Nonlinear Evolution and Energy Dissipation in Shear Driven Turbulence of Collisionless Plasma

Authors: Joshua Goodwill (University of Delaware), Subash Adhikari (University of Delaware), Xiaocan Li (Dartmouth College), Francesco Pucci (ISTP), Yan Yang (University of Delaware), Fan Guo (Los Alamos National Laboratory), William Mattheaus (University of Delaware)

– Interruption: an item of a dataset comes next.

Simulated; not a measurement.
{"formula": "LiNiPO4", "space_group": "Pnma", "property": "the electronic and static permittivities, Born charges and optical vibrations at Γ", "method": {"name": "the dielectric response, starting from the crystal as relaxed in revPBE+D3", "program": "our DFT code", "run_in": "revPBE+D3", "as_run": ["Our DFT code calculated the response to a field and the vibrations at Γ by perturbation theory in revPBE+D3, for the relaxed crystal, in its magnetic order."], "by_quantity": ["birefringence: revPBE+D3, of the electrons alone, at long wavelengths; in size", "refractive index: revPBE+D3, of the electrons alone, at long wavelengths"], "in_general": "Perturbation theory gives the electronic permittivity and, except in most magnets, the Born charges. Where it can't take the ground state's functional, another stands in. Harmonic vibrations give the ions' part. Against measurements, r²SCAN's electronic permittivity was typically 5% off (HSE06's 2%), at worst 31% high or 66% low, and the top frequency 3%. Across 120 crystals, r²SCAN's static permittivity was typically 4% off below 20, and 21% above. Our DFT code gives the electrons' response and force constants. A repeat uses VASP. Our own scripts take slopes where runs give only forces or Berry phases, impose symmetry and sum rules, find the modes, and apply Gonze and Lee's formulas."}, "notes": ["Our DFT code calculated the response to a field and the vibrations at Γ by perturbation theory in revPBE+D3, for the relaxed crystal, in its magnetic order."], "caution": "Some of these results are doubtful; see the notes after them.", "values": {"electronic_permittivity": 4.02, "static_permittivity": 8.3, "refractive_index": 2.005, "birefringence": 0.038, "lowest_optical_vibration_at_Γ_in_cm⁻¹": 112, "highest_vibration_at_Γ_without_the_longitudinal_shift_in_cm⁻¹": 1084, "highest_vibration_at_Γ_with_the_longitudinal_shift_in_cm⁻¹": 1126}, "structure": {"cell": {"a": 10.023, "b": 5.853, "c": 4.682}, "sites": [["Li", "4a", 0, 0, 0], ["Ni", "4c", 0.2256, 0.25, 0.485], ["P", "4c", 0.4072, 0.25, 0.9177], ["O", "4c", 0.0511, 0.25, 0.7078], ["O", "4c", 0.4043, 0.25, 0.245], ["O", "8d", 0.1653, 0.5395, 0.2747]], "relaxed_in": "revPBE+D3", "starting_structure": "a measured one from the Crystallography Open Database"}, "notes_on_the_results": {"notes": ["Electronic permittivity ε∞, with the ions held: 4.08 along a, 4.06 along b and 3.92 along c, with a mean of 4.02. Well below the gap and above the vibrations, the mean gives a refractive index of 2.005, and the birefringence is 0.038.", "Born charges in e, as means over directions: Li +1.14 (principal values +0.83, +1.19 and +1.38), Ni +2.14 (principal values +1.91, +2.23 and +2.29), P +3.46 (principal values +3.17, +3.45 and +3.75), O1 −1.70 (principal values −2.63, −1.32 and −1.15), O2 −1.67 (principal values −2.55, −1.35 and −1.10), O3 −1.68 (principal values −2.27, −1.71 and −1.08).", "Static permittivity, with the ions free and the cell held: 8.86 along a, 8.06 along b and 7.85 along c, with a mean of 8.25. Of the 4.24 that the ions add to the mean, 0.93 comes from the vibration at 267 cm⁻¹ (kinetic energy 39% Li, 27% Ni, 23% O and 12% P), 0.58 from that at 364 cm⁻¹ (59% Li and 30% O) and 0.57 from that at 227 cm⁻¹ (34% Li, 29% Ni, 25% O and 12% P). The polar vibrations' mean frequency, weighted by what each adds and taken over inverse squares, is 323 cm⁻¹. That leaves out those under 195 cm⁻¹, which together add only 0.09.", "Optical vibrations at Γ, without the longitudinal shift, run from 112 to 1084 cm⁻¹, and number 81. The lowest one's kinetic energy is 56% Ni, 33% O and 11% P, and the highest one's 56% O and 43% P. With the field that a long polar wave brings, the highest frequency in any direction is 1126 cm⁻¹."], "on_the_method": {"caveats": ["D3's coefficients change steeply with this crystal's size, which may have given it a false cell, energy, modulus or magnetic order."]}}, "run_times": {"this_calculation": ["Our DFT code, revPBE+D3 DFPT Γ-point phonons, permittivity and Born charges with their ground state (28 atoms, 60 k-points, 240-point k-mesh for the field's response in a reduced basis, spin-polarised): 11 min on 16 vCPUs (AMD EPYC)."]}}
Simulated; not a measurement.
{"formula": "SiC", "space_group": "F-43m", "property": "point defect", "of": {"defect": "interstitial Mn"}, "method": {"name": "HSE06 supercell at one k-point, with the atoms relaxed from where r²SCAN left them after a search in PBEsol, and corrected for its size, with r²SCAN's changes of energy in a larger supercell of 144 atoms", "program": "VASP 6.6.1, with our DFT code for the band gap and the permittivities, and pydefect 0.10.1 for the correction", "known_error": "Twelve levels of V to Ni in five semiconductors, none an oxide or halide, lay 0.2 eV too near the valence band on average and up to 0.75; those tests had no larger supercell and no relaxation in the hybrid. This method failed a later check on impurities of many sorts, though it would have passed without the cases in Ge. It missed 11 of 52 measured levels, and we allowed at most a fifth. With each missed one put at a band edge, it was off by 17% of the gap on average, and a guess of mid-gap by 24%. That leaves out 54 more, which it hadn't settled or hadn't been run for. Of the 33 in hosts other than Ge it missed 2, and was off by 9%, against that guess's 24%."}, "notes": ["Only its likeliest places were calculated, so a lower one may have been missed. Only the nearest neighbours are listed, so longer bonds may be left out.", "A shallow level's depth isn't the hybrid's own, since the model takes its mass and permittivity from the study in r²SCAN.", "The remaining notes are on the crystal's structure and ground state.", "The gap in r²SCAN is typically 20 to 30% too narrow, by our tests."], "values": {"host_band_gap_eV": 2.23, "stable_charges": [2, 1, 0], "further_charges_may_be_stable": true, "transition_levels": [{"charges": "+2/+1", "above_valence_band_eV": 1.45, "below_conduction_band_eV": 0.78}, {"charges": "+1/0", "above_valence_band_eV": 2.19, "below_conduction_band_eV": 0.04, "kind": "shallow donor"}]}, "structure": {"cell": {"a": 4.356}, "sites": [["Si", "4a", 0, 0, 0], ["C", "4c", 0.25, 0.25, 0.25]], "relaxed_in": "r²SCAN", "starting_structure": "a measured one from the Crystallography Open Database"}, "ground_state": {"method": "r²SCAN", "program": "our DFT code", "energy_above_hull_meV_per_atom": 0, "magnetic_order": "none"}, "notes_on_the_results": {"notes": ["Charges from +5 to +1 were calculated, in a supercell of 72 atoms whose images lie 9.7 Å apart. There, at one mean-value k-point, away from Γ, VASP relaxed 32 defect structures with PBEsol, and then, with r²SCAN, the best at each charge that the defect held. A relaxation stops, often at its first step in the second functional, once it is predicted to gain under 4 meV more in the first or 8 meV in the second, and that gain is counted. One that runs out of steps may have up to 50 meV left. The size correction (after Kumagai and Oba) uses a static permittivity of 9.8.", "VASP then relaxed the perfect cell and five of the defect's structures in HSE06, on the same lattice. The perfect cell's atoms hardly moved. The valence-band top is the perfect cell's highest level, moved by r²SCAN's step from its k-point to the true top, and the gap of 2.2 eV is HSE06's by our DFT code.", "With r²SCAN, VASP also relaxed the states that are stable or nearly so in a larger supercell, of 144 atoms whose images lie 12.7 Å apart, and corrected them likewise. That changed their energies by −0.09 eV at +3, −0.09 eV at +2 and −0.03 eV at +1. HSE06 wasn't run in that cell, and its energies at those charges are given the same changes.", "As the Fermi level rises through the gap, the defect's charge goes from +2 to +1, then 0. (+2/+1) lies 1.45 eV above the valence-band top and 0.78 eV below the conduction-band bottom. (+1/0) is shallow: no supercell had that charge, and a hydrogen-like model with a calculated band mass of 0.29 free-electron masses binds it by roughly 0.042 eV. No negative state was found to be stable in the gap.", "Counting from the valence-band top, the study from r²SCAN's energies, in the same gap, has (+2/+1) at 1.35 eV; (+1/0) shallow, about 0.042 eV from the conduction-band bottom by a hydrogen-like model.", "At a charge of +2, with five unpaired electrons and 86% of the atoms' spin on one Mn, it has 4 C at 1.95 Å and 6 Si at 2.35 Å. At a charge of +1, it has 4 Si at 2.07 Å and 6 C at 2.18 Å.", "The defect's own relaxation in HSE06 gained 0.02 eV at +5, 0.01 eV at +4, 0.00 eV at +3, 0.00 eV at +2 and 0.00 eV at +1.", "Where Mn has a partly filled d or f shell, its levels are less sure, since its starting structures and spins come from semilocal functionals, and a hybrid too can misplace such a shell. No run was made at a charge of 0, so a deeper state there isn't ruled out. No run was made at a negative charge, since the search stops where PBEsol shows no level of the defect's own for more electrons, so such a state isn't ruled out.", "The functionals r²SCAN and HSE06 agree that this defect can turn positive (a donor level), and that it is stable at a charge of +2, +1 and 0. A level counts here however deep it is, and needn't dope the crystal. Further charges may be stable in each. The defect has no settled list of charges in DD-RSH-CAM. Of the levels that can be compared, (+2/+1) differs most: r²SCAN and HSE06 put it 61% and 65% of the way up their gaps, and differ by 4% of the gap. Levels that aren't settled in DD-RSH-CAM are left out of this comparison, and the functionals may differ more on those. These results aren't independent: each hybrid starts from r²SCAN's structures and spins and tries no other charge, and r²SCAN takes HSE06's band edges.", "Across a series of dopants between the atoms in this crystal, r²SCAN, HSE06 and DD-RSH-CAM agree on the trend of the levels that all three give as values. Among 9 dopants, 35 pairs of those levels have the same charges and lie at least 5% of the gap apart in some functional, and all three put 35 of these pairs in the same order. That leaves out any level that one of them doesn't settle, on which they may agree less. On whether a dopant can turn positive, negative, both or neither anywhere in the gap, they agree for 9 of the 9 whose stable charges all three give."]}, "run_times": {"this_property": ["Our DFT code, r²SCAN single point (2 atoms, 432 k-points): 3 s on 4 vCPUs (AMD EPYC).", "Our DFT code, HSE06 single point with band energies (2 atoms, 432 k-points, bands at 1 k-point): 4 s on 16 vCPUs (AMD EPYC).", "Our DFT code, r²SCAN single point with band energies (2 atoms, 10×10×10 k-mesh, bands at 4 k-points): 3 s on 4 vCPUs (AMD EPYC).", "Our DFT code, r²SCAN DFPT Γ-point phonons, permittivity and Born charges with their ground state (2 atoms, 432 k-points, further k-points of its own for the field's response): 5 s on 4 vCPUs (AMD EPYC).", "pydefect, finite-size charge corrections, 45 runs: 2 to 4 s each on 4 vCPUs (AMD EPYC), summing to 1.8 min.", "Its runs, timed or not, include those on the perfect crystal, and the semilocal search for the defect's structures."]}}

Turbulence can be driven by large scale gradients, often in velocity shears or temperature gradients. In space and astrophysical plasmas in particular, conditions for velocity shear instabilities are a common occurrence, and these can be sources of turbulence generation, modifications to transport, and resulting turbulent heating. Previously, much of the attention to shear-driven plasma dynamics has concentrated on initiation of the process through linear (Kelvin Helmholtz) instability or its large scale effects when reaching saturation due to vortex roll-up. These have been most completely studied for collisional MHD plasmas where dissipation is controlled by viscosity and resistivity. For collisionless plasma, the corresponding small scale kinetic effects responsible for energy conversion and dissipation have been studied in fully developed turbulence and in magnetic reconnection systems; however this analysis has not yet been applied for velocity shear-driven turbulence. Here the goal is to examine collisionless energy dissipation related to an initial shear flow that transitions in the nonlinear regime.